H&M stores stormed in Africa over 'monkey in the jungle' sweatshirt ad: Members of a South African opposition party stormed into some H&M stores across the country on Saturday to protest a promotional image of a black child wearing a sweatshirt with the words “Coolest monkey in the jungle.” Local media reports said the Economic Freedom Fighters urged shopping malls to evict the Swedish clothing retailer, which has apologized after an outcry in other countries. People have called the image racist and inappropriate. Television footage showed clothing in one of the South African stores scattered everywhere. H&M in South Africa says it had removed the sweatshirt from sale. “We have got this wrong and we are deeply sorry,” a message on its South African website says. EFF leader Julius Malema said he doesn’t regret taking the action Saturday, the South African Broadcasting Corporation reported.
 
Ethiopia to release all political prisoners: Ethiopia's prime minister has announced the release of all political prisoners and the closure of a notorious detention centre which allegedly used torture to extract confessions.
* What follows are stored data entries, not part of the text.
DFT results

[r²SCAN+D3(BJ)-ATM] Ti5In4Ga (P4/mmm), (110) surface, 8.3 Å film: work function = 4.16 eV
First-principles data

tetragonal Zn2GeO4 in I-42d, No. 122 / PBEsol / density ρ 5.254 g/cm3 / average nearest-neighbor distance 1.823 Å / lattice parameter a 7.137 Å / c-axis length 6.637 Å / mean distance d_avg of the 4 nearest atoms from the Ge site 1.769 Å; vs experimental value: Zn2GeO4 (R-3): density 4.823 g/cm³
zinc-blende BN, (001)-plane biaxial strain: -2% / PBE / density ρ 3.571 g/cm3 / average nearest-neighbor distance 1.554 Å / d_min(B–first shell) 1.554 Å / maximum first-shell B–neighbour separation r_max 1.554 Å / strain along the (001) plane normal 0.865 %; vs experimental value: unstrained BN (cubic, F-43m): density 3.48 g/cm³ (theoretical full density)
rhombohedral ordered ZrSi1.5Ge1.5C in R3m, No. 160 / PBE / density ρ 4.771 g/cm3 / average nearest-neighbor distance 2.205 Å / lattice parameter a 3.339 Å / c-axis length 55.00 Å / first-shell ⟨d⟩ at the Zr site 2.540 Å
Pb2SrInO6 in Fm-3m / PBEsol / density ρ 7.423 g/cm3 / average nearest-neighbor distance 2.265 Å / lattice parameter a 8.608 Å / mean distance d_avg of the 6 nearest atoms from the In site 2.042 Å
rhombohedral ordered K0.5Li0.5NbSe3 in R32, No. 155 / PBEsol / density ρ 4.963 g/cm3 / average nearest-neighbor distance 2.582 Å / lattice parameter a 6.934 Å / c-axis length 17.01 Å / mean distance d_avg of the 2 nearest atoms from the Se site 2.539 Å
tetragonal GeBi2S4 in I-4m2, No. 119 / PBEsol / density ρ 6.137 g/cm3 / average nearest-neighbor distance 2.716 Å / lattice parameter a 5.542 Å / c-axis length 10.90 Å / mean distance d_avg of the 6 nearest atoms from the Bi site 2.781 Å
rhombohedral NaVO2 in R-3m, No. 166 / PBEsol (remark: not the ground state) / density ρ 4.309 g/cm3 / average nearest-neighbor distance 2.107 Å / lattice parameter a 2.956 Å / c-axis length 16.18 Å / mean distance d_avg of the 6 nearest atoms from the V site 2.029 Å; vs experimental value: a = 3.01, c = 16.07 Å (α-NaFeO2 type, approximate, recalculated lattice parameters)
trigonal WV3Se7Te in P3m1, No. 156 / PBE+D3(BJ) / density ρ 7.046 g/cm3 / average nearest-neighbor distance 2.509 Å / lattice parameter a 3.314 Å / c-axis length 25.20 Å / mean distance d_avg of the 6 nearest atoms from the V site 2.512 Å
orthorhombic AlB7As8 in Imm2, No. 44 / PBE+D3(BJ) / density ρ 3.942 g/cm3 / average nearest-neighbor distance 1.983 Å / lattice parameter a 3.449 Å / length of lattice vector b 28.31 Å / c-axis length 6.057 Å / first-shell ⟨d⟩ at the As site 1.987 Å
FeTaSe4 in Cmmm / PBE (remark: not the ground state) / density ρ 7.134 g/cm3 / average nearest-neighbor distance 2.444 Å / lattice parameter a 8.341 Å / length of lattice vector b 8.646 Å / c-axis length 3.567 Å / mean distance d_avg of the 6 nearest atoms from the Fe site 2.415 Å
rhombohedral TaBGe2 in R3m, No. 160 / PBE / density ρ 8.594 g/cm3 / average nearest-neighbor distance 2.205 Å / lattice parameter a 3.075 Å / c-axis length 23.86 Å / mean distance d_avg of the 4 nearest atoms from the Ta site 2.739 Å
beta-LaSc3B4O12 in R32, No. 155 / PBEsol / density ρ 3.824 g/cm3 / average nearest-neighbor distance 1.536 Å / lattice parameter a 9.832 Å / c-axis length 7.921 Å / mean distance d_avg of the 6 nearest atoms from the Sc site 2.100 Å; vs experimental value: LaSc3B4O12 (phase not stated): density 3.8 g/cm³ (single crystal)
La<sub>4</sub>Pd<sub>3</sub>Rh (space group #8) by r2SCAN meta-GGA => mean Rh–neighbor distance (9 nearest neighbors) 3.080 angstrom, mean Pd–neighbor distance (9 nearest neighbors) 3.087 angstrom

Task: estimate the r2SCAN+rVV10 result for orthorhombic germanium selenide.
Answer: electronic contribution to the dielectric constant 12.8

Task: estimate the PET-OMATPES (a learned potential that was trained on r2SCAN), at its own relaxed structure and not DFT's result for α-zinc phosphide.
Answer: E_f -0.28 eV per atom
When Zn3P2 (P42/nmc) is measured, the formation enthalpy is -38 kcal/mol (298 K).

Calculated properties

r2SCAN+rVV10 predicts that CsICl$_{6}$ (C2/c) has an electron density of states mass of 4.3 m_e, an effective density of conduction states at 300 K of 2.2e+20 per cm³, a distance to the next conduction band of 0.00 eV, a hole mass of 2.5 m_e, a hole density of states mass of 2.3 m_e and an effective density of valence states at 300 K of 8.6e+19 per cm³.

Computed values

Formula; System; Method; Remark; Ru–O distance between the reacting atoms in the transition state [angstrom]; Ru–C distance between the reacting atoms in the transition state [angstrom]
disordered RuO2 layer on Ru(0001), with 3.8 OH per nm² (a model of ruthenium's native oxide); "reaction [C2H3O2]* + Ru(tmm)(CO)3 → [C2H3O2]Ru(tmm)(CO)2* + CO (Ru(tmm)(CO)3 = tricarbonyl(trimethylenemethane)ruthenium) at a full inhibitor layer of acetic acid (bound by AcOH + OH* → C2H3O2* + H2O; 3.8 per nm²), less one molecule per cell,, 1.57 nm² cell"; r²SCAN+rVV10; "an unconfirmed saddle; one patch of a glass that a learned potential made; the reference layer relaxed to a lower form"; 2.76; 2.76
First-principles data

According to rev-vdW-DF2, Pb3SnS4 in Pmm2 (-2.4% uniaxial strain along [010]) has a volume per atom of 26 Å3/atom.

According to r2SCAN, orthorhombic PdAgCuS4 in #74 has a density of states within about 0.4 eV of the Fermi energy of 0.438 states/eV per atom.

According to MACE-MPA-0 (machine-learned potential), tetragonal AgIn6Bi in #123 (remark: doubtful: it relaxed to a cell whose proportions differ from the given one's by over 8%) has a volume per atom of 27 Å3/atom.

At the SevenNet-l3i5 (machine-learned potential) level, rhombohedral CdHg3Zn3Te7 in #160 (ε_biax = +2.4% in the (0001) plane, all other strains zero) shows a strain energy of 9.796 meV atom⁻¹ and an avg. in-plane stress (+ = tension) of 1.845 GPa.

Hailemariam Desalegn told a press conference charges would also be dropped for those still awaiting trial. The move is designed to allow political dialogue, he said. Ethiopia is accused by human rights groups of using mass arrests and detention to stifle opposition. The country declared a state of emergency in 2016, following a year of protest calling for political and economic reforms, which prompted a crackdown. Mr Hailemariam's announcement included the closure of Maekelawi - a detention facility at the centre of the torture allegations, which have been denied by the government. According to Ethiopian newspaper the Addis Standard, the prison will become a "modern museum". A new detention centre will be opened, Mr Hailemariam said, which would comply with international standards. It is unclear exactly what prompted the decisions, which came after days of consultations within the ruling coalition, the Ethiopian People's Revolutionary Democratic Front (EPRDF). However, the Addis Standard links it to two days of action across social media at the end of December, raising awareness of the plight of political prisoners. (BBC online)
 
Swedish politics - Moderaterna make big gains in opinion polls: The biggest oppostion party in the Swedish parliament reached 22.2 per cent in the latest poll of political sympathies. This is an increase of 4.1 percentage units from the last SCB poll. Miljöpartiet is under the cut-off for a place in parliament at only 3.8 per cent. Kristdemokraterna also remain outside parliament with their 3.1 percent. The anti-immigrant Sverigedemokraterna noted a backslide of 3.6 percentage units but still have a healthy 14.8 percent of voter sympathy. Socialdemokraterna remain the biggest party in the country with 32,6 per cent. This is an increade of 1.5 percentage units from the last measure. Vänsterpartiet also increased its share to 7.0 per cent. All these mean the ruling coalition of S and MP will together get 36.4 per cent of the votes if there is an election today. This figure is higher if V is counted in the red-green coalition that is now ruling Sweden. This is bigger than the total of the Allianspartierna that now form the opposition block in Riksdagen, the Swedish parliament.
 
World Cup 2018 - Africa's groups: Africa's five representatives to next year's World Cup Finals in Russia found themselves in the last two seeding groups and were each drawn against, on paper, tougher opponents in the group games. Ghana's conquerors in the qualifying games, Egypt, were drawn in Group A with hosts Russia, Uruguay and Saudi Arabia. The play their first game against Suarez's Uruguay on June 15th and should have a good chance of qualifying if they beat the South Americans. Morocco was drawn in Group B with Portugal, Spain and Iran. Nigeria found itself in Group D with Argentina, Croatia and Iceland. Group G comprises Belgium, England, Tunisia and Panama whiles Senegal is grouped with Poland, Colombia and Japan in Group H. Each of the African countries has a good chance of qualifying from the group games. The Swedes consider themselves as having been drawn in a tough group that has defending champions, Brazil, as well as Mexico and South Korea. The games are half a year away giving a lot of time for teams to develop and bring in new players.